Selected text:
+-------+

Also included are amounts related to Southern's interruptible
margin sharing mechanisms totalling $1,670,000 and $4,851,000 at
March 31, 1996 and September 30, 1995, respectively.

     6.   Southern has identified coal tar residue at three sites
in Connecticut resulting from coal gasification operations
conducted at those sites by Southern's predecessors from the late
1800s through the first part of this century.  Many gas
distribution companies throughout the country carried on such gas
manufacturing operations during the same period.  See section in
Management's Discussion and Analysis entitled "Environmental
Matters" for further detail.

+-------+

Assigned task: According to the text about Southern above, what kind of residue has the company identified at three sites in Connecticut?

Supplied information:

+-------+

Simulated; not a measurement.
{"formula": "CaH2Cl6", "space_group": "C2/c", "property": "relaxed structure and formation energy", "method": {"name": "r²SCAN+rVV10", "program": "dft", "known_error": "On molecular and organic crystals with hydrogen in our tests, none with a Hubbard U, it put 14 formation energies 0.1 eV per atom below their measured enthalpies, and made volumes 5% too small, on average. Its competing phases and elements may have used any of our builds. Put on one zero, their energies agreed within 0.13 meV per atom in nine of ten, but about one magnetic run in fifty ended in another state."}, "notes": ["The hull is built from a list of measured and predicted phases of these elements, in the same method. Most of those were relaxed by a learned potential and then loosely by DFT, which in a few left the potential's cell as it was.", "The formation energy leaves out zero-point energy, which matters with so much hydrogen.", "A label such as Cl1 counts that element's sites, in the structure's order.", "The formation energy is relative to fcc Ca, H₂ molecules and Cl₂ molecules.", "The gap of a halide in r²SCAN+rVV10 is typically 25 to 35% too narrow, by our tests."], "caution": "Some of these results are doubtful; see the notes after them.", "structure": {"cell": {"a": 10.31, "b": 11.773, "c": 7.662, "beta": 104.02}, "sites": [["Ca", "4e", 0, 0.0571, 0.25], ["H", "8f", 0.2272, 0.2881, 0.2576], ["Cl", "8f", 0.0902, 0.4784, 0.481], ["Cl", "8f", 0.1387, 0.0912, 0.5942], ["Cl", "8f", 0.1393, 0.2339, 0.132]], "relaxed_in": "r²SCAN+rVV10", "before_relaxation": {"source": "a calculated one from the Alexandria database", "space_group": "C2/c", "cell": {"a": 11.083, "b": 11.762, "c": 8.008, "beta": 106.34}, "sites": [["Ca", "4e", 0, 0.0576, 0.25], ["H", "8f", 0.2452, 0.2926, 0.2822], ["Cl", "8f", 0.0719, 0.4557, 0.5744], ["Cl", "8f", 0.123, 0.0921, 0.5933], ["Cl", "8f", 0.1697, 0.2231, 0.1668]]}}, "values": {"formation_energy_eV_per_atom": -1.209, "energy_above_hull_meV_per_atom": 54, "cohesive_energy_eV_per_atom": 2.85, "band_gap_eV": 3.41, "gap_is_direct": true, "least_direct_gap_eV": 3.41, "density_g_per_cm3": 1.88, "volume_Å3_per_atom": 25.06, "magnetic_order": "none", "dimensions_of_bonding": 1, "is_polar": false, "nearest_neighbours_Å": {"H–Cl": 1.32, "Cl–Cl": 2.02, "Ca–Cl": 2.71}, "neighbours": {"Ca": "6 Cl (4 at 2.71 and 2 at 2.80 Å) [CaCl₆ octahedron, angles 76 to 108°]", "H": "1 Cl at 1.32 Å, facing 1 Cl at 2.11 Å (Cl–H···Cl 165°)", "Cl1": "1 Cl at 2.02 Å", "Cl2": "1 H at 2.11 Å (bonded to another atom) and 2 Ca at 2.71 Å (Ca–Cl–Ca 97°)", "Cl3": "1 H at 1.32 Å and 1 Ca at 2.80 Å"}, "lowest_mixture_of_other_formulas": [{"formula": "HCl", "space_group": "Cmc2_1", "share_of_atoms": 0.444, "formation_energy_eV_per_atom": -0.632, "structure_is_from": "the Materials Project"}, {"formula": "CaCl2", "space_group": "Pbca", "share_of_atoms": 0.333, "formation_energy_eV_per_atom": -2.808, "structure_is_by_analogy": true}, {"formula": "Cl2", "space_group": "Cmce", "share_of_atoms": 0.222, "formation_energy_eV_per_atom": -0.207, "structure_is_from": "the Materials Project"}], "energy_above_that_mixture_meV_per_atom": 54}, "notes_on_the_results": {"notes": ["DFT reaches this structure both by itself and after a learned potential has taken the relaxation's first steps. No distortion of lower symmetry was looked for, except any that an order of spins or orbitals brings, so the crystal may be unstable against one.", "The crystal's relaxation moved far from the starting structure.", "Through its 6 Cl, Ca shares edges with 2 Ca.", "The strongest bonds, judged by their lengths, form chains and separate Cl₂ groups, and the shortest contact between those is H–Cl at 2.11 Å. That joins two of one kind of part, and not parts of different kinds. Between atoms other than H it is Cl–Cl at 3.10 Å.", "The CaCl₂ in the mixture lies 10 meV per atom below a measured form, which is in space group Pnnm (COD 1011280).", "Another structure of this formula, one from Alexandria in space group C2/c too but with its atoms arranged differently, lies 13 meV per atom above the crystal.", "No moments survive from a start with parallel spins.", "The band gap is direct, at Γ."]}, "run_times": {"relaxation_and_ground_state": ["The learned potential PET-MAD, first guess at the structure, which DFT may not use (18 atoms): 8 s on 4 vCPUs (AMD EPYC).", "r²SCAN+rVV10 single point, 2 runs (18 atoms, 24 k-points, spin-polarised): 20 to 22 s each on 16 vCPUs (AMD EPYC).", "r²SCAN+rVV10 relaxation, 5 runs (18 atoms): from 4 s (24 k-points, 2 steps) to 28 s (24 k-points, 17 steps) on 16 vCPUs (Intel Xeon), summing to 54 s.", "r²SCAN+rVV10 single point with band energies, 2 runs (18 atoms, 24 k-points): 6 s (bands at 44 k-points) and 6 s (bands at 29 k-points) on 16 vCPUs (Intel Xeon).", "Together these used 29 vCPU-minutes."]}}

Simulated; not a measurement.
{"formula": "BaBi2O6", "space_group": "Fddd", "property": "Seebeck coefficient against doping and temperature", "of": {"carriers": "electrons"}, "method": {"name": "Boltzmann equation at a constant relaxation time, on r²SCAN's bands with spin–orbit coupling", "program": "The DFT code and BoltzTraP2 26.3.1", "known_error": "In our only tests with gaps over 1 eV in r²SCAN, on three oxides and TiCoSb, whose gaps reach 2.2 eV, it fell short of all 14 measured coefficients, typically by a third."}, "notes": ["BoltzTraP2 interpolated the bands from 86 k-points that symmetry leaves distinct, and misses further points near the edges by about 2 meV.", "Each mass is that of one parabolic band with as many electrons and the same conductivity or Seebeck coefficient.", "The values without an axis are for grains of all orientations side by side.", "While one sign of carrier conducts, the coefficient depends on how the relaxation time changes with energy, and not on its length. The second set of values has scattering in proportion to the density of states, which in doped crystals missed measurements by more, nearly always falling short, and sometimes had the wrong sign.", "The highest power factor is sought among the dopings of 10¹⁷ to 10²¹ per cm³ that give the coefficient the carriers' own sign, and leave the Fermi level within 0.5 eV of the gap.", "Doping only moves the Fermi level in the static crystal's bands, which is crude at 10²¹ per cm³. Phonon drag and polarons are left out, and whether the crystal can be so doped or so heated isn't calculated.", "The remaining notes are on the crystal's structure and ground state.", "The gap in r²SCAN is typically 20 to 30% too narrow, by our tests."], "caution": "Some of these results are doubtful; see the notes after them.", "structure": {"origin_choice": 2, "cell": {"a": 7.96, "b": 8.138, "c": 19.291}, "sites": [["Ba", "8a", 0.125, 0.125, 0.125], ["Bi", "16g", 0.125, 0.125, 0.5403], ["O", "16e", 0.4572, 0.125, 0.125], ["O", "32h", 0.087, 0.3695, 0.027]], "relaxed_in": "r²SCAN", "starting_structure": "a guess, made by putting other elements into another crystal's structure, and relaxing or resizing it with learned potentials"}, "values": {"net_doping_per_cm3": [1e+18, 1e+19, 1e+20, 1e+21], "seebeck_coefficient_microvolt_per_K": {"300 K": [-396, -207, -66, null], "600 K": [-489, -294, -123, null], "900 K": [-544, -348, -166, null]}, "seebeck_coefficient_with_scattering_by_density_of_states_microvolt_per_K": {"300 K": [-343, -160, -36, null], "600 K": [-433, -239, -75, null], "900 K": [-485, -289, -110, null]}, "seebeck_coefficient_by_axis_microvolt_per_K": {"a": {"300 K": [-396, -206, -66, null], "600 K": [-488, -293, -122, null], "900 K": [-544, -347, -165, null]}, "b": {"300 K": [-396, -206, -66, null], "600 K": [-488, -293, -122, null], "900 K": [-544, -347, -165, null]}, "c": {"300 K": [-397, -207, -66, null], "600 K": [-489, -294, -123, null], "900 K": [-545, -348, -166, null]}}, "conductivity_over_relaxation_time_1e18_per_ohm_m_s": {"300 K": [0.057, 0.56, 5.1, null], "600 K": [0.053, 0.53, 4.8, null], "900 K": [0.049, 0.49, 4.5, null]}, "conductivity_over_relaxation_time_by_axis_1e18_per_ohm_m_s": {"a": {"300 K": [0.056, 0.55, 5.0, null], "600 K": [0.052, 0.51, 4.7, null], "900 K": [0.048, 0.47, 4.4, null]}, "b": {"300 K": [0.054, 0.54, 4.8, null], "600 K": [0.05, 0.5, 4.6, null], "900 K": [0.046, 0.46, 4.3, null]}, "c": {"300 K": [0.061, 0.6, 5.4, null], "600 K": [0.057, 0.56, 5.2, null], "900 K": [0.053, 0.52, 4.9, null]}}, "undoped_seebeck_coefficient_microvolt_per_K": {"900 K": -835}, "undoped_seebeck_coefficient_with_scattering_by_density_of_states_microvolt_per_K": {"900 K": -905}, "undoped_seebeck_coefficient_by_axis_microvolt_per_K": {"a": {"900 K": -860}, "b": {"900 K": -812}, "c": {"900 K": -832}}, "undoped_conductivity_over_relaxation_time_1e18_per_ohm_m_s": {"900 K": 0.00037}, "undoped_conductivity_over_relaxation_time_by_axis_1e18_per_ohm_m_s": {"a": {"900 K": 0.00035}, "b": {"900 K": 0.00035}, "c": {"900 K": 0.0004}}, "undoped_carriers_of_each_sign_per_cm3": {"900 K": 7000000000000000.0}, "fermi_level_above_the_conduction_band_bottom_eV": {"300 K": [-0.05, 0.02, 0.15, null], "600 K": [-0.16, -0.04, 0.14, null], "900 K": [-0.3, -0.12, 0.1, null]}, "conductivity_mass_in_electron_masses": {"300 K": [0.49, 0.5, 0.56, null], "600 K": [0.53, 0.54, 0.58, null], "900 K": [0.58, 0.58, 0.62, null]}, "seebeck_mass_in_electron_masses": {"300 K": [0.47, 0.47, 0.49, null], "600 K": [0.48, 0.48, 0.5, null], "900 K": [0.49, 0.5, 0.51, null]}, "highest_power_factor_over_relaxation_time_1e10_W_per_m_K2_s": {"300 K": 2.7, "600 K": 7.3, "900 K": 13}, "doping_at_that_power_factor_per_cm3": {"300 K": 3e+19, "600 K": 8e+19, "900 K": 1e+20}, "seebeck_coefficient_at_that_power_factor_microvolt_per_K": {"300 K": -133, "600 K": -137, "900 K": -145}, "gap_of_these_bands_eV": 1.64}, "ground_state": {"method": "r²SCAN", "program": "dft", "energy_above_hull_meV_per_atom": 24, "magnetic_order": "none"}, "notes_on_the_results": {"notes": ["The bands have a gap of 1.64 eV, against a gap of 1.61 eV without spin–orbit coupling.", "Within 0.3 eV of their bottom, the conduction bands have minima at Γ (one valley).", "The undoped values hang on the gap, and the coefficient above all on the assumption that electrons and holes have the same relaxation time. At 900 K they hold only for a perfect crystal, since a real one's defects can outnumber so few carriers. At 900 K the coefficient can be tens of μV/K off, since the sums count no state over 18 kT from the Fermi level. At 300 and 600 K the gap is too wide for the sums to give them.", "A null Seebeck coefficient at one doping is where the Fermi level would lie over 0.5 eV beyond the gap, which wasn't calculated.", "The remaining notes are on the crystal's structure and ground state.", "The crystal lies 24 meV per atom above another structure of this formula, one built by analogy with a form of SrBi₂O₆, in space group P-31m."]}, "run_times": {"this_property": ["r²SCAN+SOC single point with band energies, 3 runs (18 atoms, 32 k-points): from 18 s (bands at 25 k-points) to 32 s (bands at 57 k-points) on 16 vCPUs (AMD EPYC), summing to 71 s.", "BoltzTraP2, band interpolation and Boltzmann transport (18 atoms, 20 bands, 86 irreducible k-points): 7 s on 4 vCPUs (AMD EPYC).", "BoltzTraP2, band interpolation and search for valleys (18 atoms, 20 bands, 86 irreducible k-points): 3 s on 4 vCPUs (AMD EPYC).", "Together these used 20 vCPU-minutes."]}}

+-------+

Output: Southern has identified coal tar residue at those sites.